_EXERCISE DIRECTIONS_. In the account of the Duramax engine failure, what was the entire two-section oil pan full of?

_DOCUMENT SECTION_.

My better half, Marisa and I loaded up our Toy Hauler for a fun-filled weekend at our favorite OHV Park. On the other side of the trailer was a Class A motor home buried to the frame rails in the sand.

You know the old saying, “No Man Left Behind?” So I disconnected my truck and backed up to the coach. I wrapped a tow-strap to the motor home’s straight axle and fished my receiver hitch through the strap’s eye. With a couple feet slacked on the tow strap I hit it. Just as the back end started to pull down the turbo kicked in, yanking the buried hulk from its sand pit.

Feeling like I had paid my dues in karma, I pushed a little harder on my limits that weekend. I had a great time and even shot a feature, coincidently this month’s cover. This job consumes you. The concept of time off is any time spent not thinking or doing something for the job. Of course all things come to an end, so Monday rolled around and we packed up for home.

About 50 miles from home the sound of a helicopter filled the cab, but the sound was resonating from under the truck. I didn’t recall running over any helicopters; it was about then the “belly ache” started to set in.

It didn’t take long for the news of my Duramax failure to quickly make its way through the grapevine. Kevin Wilson’s words of wisdom burrowed in my mind with bitter hint of, “I told you so.” My list of solutions wasn’t exactly a lengthy one either. Take my truck to the dealer? Ha, not a chance; they’d laugh me right to the curb. It didn’t take long to realize my only option was to rip the truck apart. So I ignored the image in my mind of Kevin’s head on my mother’s body saying, “You realize that’s a $40,000 truck you’re tearing apart!”

After pulling the motor and tearing it down I found some rather odd things. The entire two-section oil pan was full of bearing material. The fact that the truck didn’t bend a rod or blow a head gasket (which is the normal course of failure with too much power and a stock Duramax bottom end) was an indicator alone that something other than the norm was going on inside.

I purchased the truck used and I wanted to know the truck’s history. I called a friend that worked at a dealership and found the truck had made at least two trips to the service department for water in the oil! On one occasion the dealer had the truck for about a month and it appears that the heads were taken off. Many other odd parts were on the warranty worksheet, one of which was a water pump. After some research I found that this may have been a common problem amongst the first gen LB7 Duramax engines. My conclusion is that the engine was run – maybe while towing – with water in the oil for some duration in time. That caused major wear on the bearings, the same bearings brought to an early demise from the power mods I made.

_SUPPLIED MATERIAL_.
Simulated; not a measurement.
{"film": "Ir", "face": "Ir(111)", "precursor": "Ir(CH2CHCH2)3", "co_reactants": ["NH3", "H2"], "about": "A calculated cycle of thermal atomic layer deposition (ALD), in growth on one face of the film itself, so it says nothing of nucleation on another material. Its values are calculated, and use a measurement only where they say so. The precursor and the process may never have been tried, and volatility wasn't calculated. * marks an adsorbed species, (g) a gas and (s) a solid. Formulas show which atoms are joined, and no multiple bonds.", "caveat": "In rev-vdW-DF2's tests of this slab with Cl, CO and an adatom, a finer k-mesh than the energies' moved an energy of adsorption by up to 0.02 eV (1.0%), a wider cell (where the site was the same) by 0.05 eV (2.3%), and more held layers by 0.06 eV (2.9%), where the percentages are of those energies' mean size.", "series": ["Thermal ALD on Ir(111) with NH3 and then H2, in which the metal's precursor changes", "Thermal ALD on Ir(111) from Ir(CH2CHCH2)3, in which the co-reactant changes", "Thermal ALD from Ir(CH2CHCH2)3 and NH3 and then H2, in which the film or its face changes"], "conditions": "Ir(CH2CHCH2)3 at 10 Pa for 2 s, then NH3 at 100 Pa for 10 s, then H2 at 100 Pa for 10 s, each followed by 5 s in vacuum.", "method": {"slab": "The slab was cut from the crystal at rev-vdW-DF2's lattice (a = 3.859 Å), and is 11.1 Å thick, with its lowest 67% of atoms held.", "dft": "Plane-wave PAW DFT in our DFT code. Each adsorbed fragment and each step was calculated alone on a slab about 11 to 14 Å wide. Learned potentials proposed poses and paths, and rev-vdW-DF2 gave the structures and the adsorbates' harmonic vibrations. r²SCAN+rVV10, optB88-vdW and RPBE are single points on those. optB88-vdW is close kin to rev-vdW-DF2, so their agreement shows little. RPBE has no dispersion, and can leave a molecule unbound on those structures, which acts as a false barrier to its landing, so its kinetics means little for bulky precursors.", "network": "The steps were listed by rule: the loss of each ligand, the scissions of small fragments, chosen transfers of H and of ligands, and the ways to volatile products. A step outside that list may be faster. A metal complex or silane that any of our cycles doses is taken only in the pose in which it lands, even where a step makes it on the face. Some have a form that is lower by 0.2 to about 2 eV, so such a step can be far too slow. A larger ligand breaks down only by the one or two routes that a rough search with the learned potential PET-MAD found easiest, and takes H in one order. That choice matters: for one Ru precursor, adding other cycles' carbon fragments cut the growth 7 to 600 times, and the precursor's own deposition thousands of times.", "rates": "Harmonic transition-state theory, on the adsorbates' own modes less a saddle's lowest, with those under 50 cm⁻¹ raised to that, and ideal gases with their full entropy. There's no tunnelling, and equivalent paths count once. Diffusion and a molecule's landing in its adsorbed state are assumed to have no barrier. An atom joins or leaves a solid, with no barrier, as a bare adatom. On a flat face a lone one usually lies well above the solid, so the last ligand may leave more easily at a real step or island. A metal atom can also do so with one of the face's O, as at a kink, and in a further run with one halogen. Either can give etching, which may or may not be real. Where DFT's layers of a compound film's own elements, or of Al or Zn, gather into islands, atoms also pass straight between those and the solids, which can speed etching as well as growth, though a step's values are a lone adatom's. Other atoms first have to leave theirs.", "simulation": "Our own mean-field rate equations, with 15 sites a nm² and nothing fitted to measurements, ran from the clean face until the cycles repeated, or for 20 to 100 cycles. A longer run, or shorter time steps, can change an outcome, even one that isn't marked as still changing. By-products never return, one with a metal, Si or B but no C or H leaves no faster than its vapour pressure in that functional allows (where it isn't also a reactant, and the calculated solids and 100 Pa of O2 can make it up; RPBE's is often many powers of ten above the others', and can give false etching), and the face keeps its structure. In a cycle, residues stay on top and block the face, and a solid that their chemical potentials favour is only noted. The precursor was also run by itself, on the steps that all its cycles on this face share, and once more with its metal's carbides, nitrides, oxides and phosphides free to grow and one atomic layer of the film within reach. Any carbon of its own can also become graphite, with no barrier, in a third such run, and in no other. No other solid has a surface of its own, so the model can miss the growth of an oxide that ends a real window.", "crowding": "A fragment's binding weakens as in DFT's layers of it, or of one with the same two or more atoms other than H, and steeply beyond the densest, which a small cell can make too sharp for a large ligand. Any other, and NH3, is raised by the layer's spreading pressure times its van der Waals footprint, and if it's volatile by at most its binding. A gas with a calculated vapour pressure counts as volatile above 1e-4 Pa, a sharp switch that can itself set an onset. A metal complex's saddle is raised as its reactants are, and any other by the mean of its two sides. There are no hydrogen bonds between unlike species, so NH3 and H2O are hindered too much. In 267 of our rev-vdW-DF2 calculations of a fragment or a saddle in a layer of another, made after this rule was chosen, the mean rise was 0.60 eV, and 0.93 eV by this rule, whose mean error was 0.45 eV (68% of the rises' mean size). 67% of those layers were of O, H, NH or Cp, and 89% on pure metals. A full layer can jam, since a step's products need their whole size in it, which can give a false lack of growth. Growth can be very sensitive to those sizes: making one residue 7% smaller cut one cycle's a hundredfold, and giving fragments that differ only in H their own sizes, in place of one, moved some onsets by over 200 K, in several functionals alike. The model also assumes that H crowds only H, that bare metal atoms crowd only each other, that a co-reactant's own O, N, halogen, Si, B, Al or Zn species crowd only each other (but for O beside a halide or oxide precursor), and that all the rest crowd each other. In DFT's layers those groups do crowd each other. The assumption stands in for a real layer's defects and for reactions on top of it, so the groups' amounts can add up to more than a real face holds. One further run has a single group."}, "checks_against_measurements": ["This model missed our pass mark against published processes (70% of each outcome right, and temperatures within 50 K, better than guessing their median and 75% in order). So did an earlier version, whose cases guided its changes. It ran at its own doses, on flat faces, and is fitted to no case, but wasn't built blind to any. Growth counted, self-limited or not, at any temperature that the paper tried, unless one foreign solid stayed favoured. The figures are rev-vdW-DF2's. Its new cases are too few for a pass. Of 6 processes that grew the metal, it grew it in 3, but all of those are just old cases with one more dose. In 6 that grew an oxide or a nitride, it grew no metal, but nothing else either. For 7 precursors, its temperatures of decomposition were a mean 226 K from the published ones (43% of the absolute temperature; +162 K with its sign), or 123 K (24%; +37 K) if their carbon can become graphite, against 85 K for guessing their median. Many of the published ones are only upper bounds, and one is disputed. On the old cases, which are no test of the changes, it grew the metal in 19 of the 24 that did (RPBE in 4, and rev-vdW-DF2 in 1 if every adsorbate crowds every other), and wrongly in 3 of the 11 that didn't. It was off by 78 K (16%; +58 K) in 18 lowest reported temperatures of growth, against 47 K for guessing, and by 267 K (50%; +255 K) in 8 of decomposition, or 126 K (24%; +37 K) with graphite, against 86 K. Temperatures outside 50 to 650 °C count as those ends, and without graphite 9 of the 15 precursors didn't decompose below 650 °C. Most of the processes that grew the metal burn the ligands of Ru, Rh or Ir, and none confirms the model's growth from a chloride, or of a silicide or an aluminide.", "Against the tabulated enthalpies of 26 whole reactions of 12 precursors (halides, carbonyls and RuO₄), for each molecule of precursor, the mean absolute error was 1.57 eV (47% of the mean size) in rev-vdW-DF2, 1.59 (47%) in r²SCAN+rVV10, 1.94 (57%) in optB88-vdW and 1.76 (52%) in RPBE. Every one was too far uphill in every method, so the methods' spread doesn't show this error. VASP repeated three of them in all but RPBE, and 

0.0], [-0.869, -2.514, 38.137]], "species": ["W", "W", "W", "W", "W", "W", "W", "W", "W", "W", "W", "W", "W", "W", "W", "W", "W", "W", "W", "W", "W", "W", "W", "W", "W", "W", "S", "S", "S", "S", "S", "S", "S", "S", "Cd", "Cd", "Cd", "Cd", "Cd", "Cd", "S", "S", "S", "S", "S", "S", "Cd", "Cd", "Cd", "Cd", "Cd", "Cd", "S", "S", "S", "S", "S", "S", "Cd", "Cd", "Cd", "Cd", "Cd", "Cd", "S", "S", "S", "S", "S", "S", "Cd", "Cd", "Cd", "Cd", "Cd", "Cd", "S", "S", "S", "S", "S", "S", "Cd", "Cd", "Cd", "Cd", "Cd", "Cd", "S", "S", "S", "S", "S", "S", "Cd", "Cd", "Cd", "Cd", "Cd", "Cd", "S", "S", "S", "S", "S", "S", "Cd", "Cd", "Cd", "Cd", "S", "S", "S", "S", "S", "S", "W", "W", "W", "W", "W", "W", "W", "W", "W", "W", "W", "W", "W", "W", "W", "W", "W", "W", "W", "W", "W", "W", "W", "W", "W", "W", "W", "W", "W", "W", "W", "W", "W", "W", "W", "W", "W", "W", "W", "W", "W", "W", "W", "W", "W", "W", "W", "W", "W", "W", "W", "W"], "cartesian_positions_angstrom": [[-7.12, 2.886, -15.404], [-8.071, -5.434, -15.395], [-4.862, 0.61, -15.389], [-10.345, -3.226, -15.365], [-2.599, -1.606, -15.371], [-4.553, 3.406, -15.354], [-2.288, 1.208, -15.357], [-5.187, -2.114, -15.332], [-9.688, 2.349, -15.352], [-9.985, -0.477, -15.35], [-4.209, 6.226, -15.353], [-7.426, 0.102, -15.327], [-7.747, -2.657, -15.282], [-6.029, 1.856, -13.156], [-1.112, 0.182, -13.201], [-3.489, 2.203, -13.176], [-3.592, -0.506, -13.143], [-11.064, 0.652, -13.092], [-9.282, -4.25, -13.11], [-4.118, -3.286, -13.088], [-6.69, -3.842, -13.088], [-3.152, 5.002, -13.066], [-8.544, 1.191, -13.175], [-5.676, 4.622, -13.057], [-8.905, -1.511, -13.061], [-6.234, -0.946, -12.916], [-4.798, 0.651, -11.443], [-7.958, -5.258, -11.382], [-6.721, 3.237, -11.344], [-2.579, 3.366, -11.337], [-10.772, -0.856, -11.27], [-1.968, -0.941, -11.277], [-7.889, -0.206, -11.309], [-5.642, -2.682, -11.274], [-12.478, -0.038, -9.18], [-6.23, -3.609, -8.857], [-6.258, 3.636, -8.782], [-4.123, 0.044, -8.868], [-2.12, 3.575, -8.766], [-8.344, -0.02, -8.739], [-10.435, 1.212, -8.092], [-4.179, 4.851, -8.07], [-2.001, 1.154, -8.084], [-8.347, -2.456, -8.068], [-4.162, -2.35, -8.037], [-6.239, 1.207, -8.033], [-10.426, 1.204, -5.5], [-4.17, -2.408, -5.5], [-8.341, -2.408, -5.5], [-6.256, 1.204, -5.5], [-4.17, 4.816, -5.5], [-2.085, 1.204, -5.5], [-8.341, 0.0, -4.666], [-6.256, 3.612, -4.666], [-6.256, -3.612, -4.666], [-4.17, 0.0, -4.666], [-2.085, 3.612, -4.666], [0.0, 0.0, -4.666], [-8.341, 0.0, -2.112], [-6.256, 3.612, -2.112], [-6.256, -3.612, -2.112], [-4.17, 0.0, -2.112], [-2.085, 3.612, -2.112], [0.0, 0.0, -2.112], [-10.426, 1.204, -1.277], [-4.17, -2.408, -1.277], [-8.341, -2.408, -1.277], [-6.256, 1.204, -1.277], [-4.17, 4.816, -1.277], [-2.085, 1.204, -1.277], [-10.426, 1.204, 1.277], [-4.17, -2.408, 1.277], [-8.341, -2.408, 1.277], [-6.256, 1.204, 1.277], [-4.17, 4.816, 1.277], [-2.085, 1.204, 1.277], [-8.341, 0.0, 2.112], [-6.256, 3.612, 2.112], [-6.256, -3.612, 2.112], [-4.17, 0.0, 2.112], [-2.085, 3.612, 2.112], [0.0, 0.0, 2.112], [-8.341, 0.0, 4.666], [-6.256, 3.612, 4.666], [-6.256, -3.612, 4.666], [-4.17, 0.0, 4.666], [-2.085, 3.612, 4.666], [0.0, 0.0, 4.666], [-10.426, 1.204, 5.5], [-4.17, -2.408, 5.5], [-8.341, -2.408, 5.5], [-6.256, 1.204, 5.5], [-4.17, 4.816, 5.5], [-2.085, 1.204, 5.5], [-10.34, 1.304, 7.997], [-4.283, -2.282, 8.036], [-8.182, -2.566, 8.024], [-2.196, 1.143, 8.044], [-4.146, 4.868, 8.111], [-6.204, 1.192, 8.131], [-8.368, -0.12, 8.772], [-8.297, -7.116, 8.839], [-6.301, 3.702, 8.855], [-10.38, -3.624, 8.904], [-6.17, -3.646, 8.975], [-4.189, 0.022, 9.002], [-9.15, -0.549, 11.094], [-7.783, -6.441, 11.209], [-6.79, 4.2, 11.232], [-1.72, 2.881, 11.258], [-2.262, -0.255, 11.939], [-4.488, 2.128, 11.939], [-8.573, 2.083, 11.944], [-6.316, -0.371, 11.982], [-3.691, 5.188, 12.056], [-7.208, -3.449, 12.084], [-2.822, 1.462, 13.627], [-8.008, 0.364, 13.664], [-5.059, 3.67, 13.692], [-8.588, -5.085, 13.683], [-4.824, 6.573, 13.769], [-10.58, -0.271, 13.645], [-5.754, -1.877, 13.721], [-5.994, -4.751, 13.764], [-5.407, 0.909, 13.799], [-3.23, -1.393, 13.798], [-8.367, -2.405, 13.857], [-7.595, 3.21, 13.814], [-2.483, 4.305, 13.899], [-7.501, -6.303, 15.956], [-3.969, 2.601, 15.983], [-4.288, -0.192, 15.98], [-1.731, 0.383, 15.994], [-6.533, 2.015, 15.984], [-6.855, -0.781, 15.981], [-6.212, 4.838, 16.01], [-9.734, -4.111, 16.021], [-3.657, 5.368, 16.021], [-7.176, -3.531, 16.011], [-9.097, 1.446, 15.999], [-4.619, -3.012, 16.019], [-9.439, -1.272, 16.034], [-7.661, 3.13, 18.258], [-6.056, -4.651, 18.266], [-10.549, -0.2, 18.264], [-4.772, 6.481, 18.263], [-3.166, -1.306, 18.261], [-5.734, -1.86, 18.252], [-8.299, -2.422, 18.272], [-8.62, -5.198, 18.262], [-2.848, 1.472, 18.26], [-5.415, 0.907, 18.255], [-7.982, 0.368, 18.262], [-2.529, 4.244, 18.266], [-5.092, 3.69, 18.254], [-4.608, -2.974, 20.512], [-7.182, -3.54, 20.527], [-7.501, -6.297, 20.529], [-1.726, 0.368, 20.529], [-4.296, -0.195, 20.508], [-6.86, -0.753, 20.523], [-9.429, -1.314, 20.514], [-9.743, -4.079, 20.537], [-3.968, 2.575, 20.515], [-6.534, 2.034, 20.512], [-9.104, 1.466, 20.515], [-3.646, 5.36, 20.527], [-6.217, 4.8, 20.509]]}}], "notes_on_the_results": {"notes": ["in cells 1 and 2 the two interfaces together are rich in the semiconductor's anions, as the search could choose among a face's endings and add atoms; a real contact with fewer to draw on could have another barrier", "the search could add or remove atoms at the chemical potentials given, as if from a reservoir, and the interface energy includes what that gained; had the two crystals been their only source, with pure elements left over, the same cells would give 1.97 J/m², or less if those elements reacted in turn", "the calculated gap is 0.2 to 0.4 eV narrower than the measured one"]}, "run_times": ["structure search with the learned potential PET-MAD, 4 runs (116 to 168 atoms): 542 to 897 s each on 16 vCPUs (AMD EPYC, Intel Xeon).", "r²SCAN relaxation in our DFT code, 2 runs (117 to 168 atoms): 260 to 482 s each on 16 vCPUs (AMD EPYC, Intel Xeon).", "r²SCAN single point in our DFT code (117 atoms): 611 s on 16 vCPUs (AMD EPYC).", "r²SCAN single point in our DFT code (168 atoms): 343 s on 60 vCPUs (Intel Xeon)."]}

_WRITTEN RESPONSE_. Bearing material.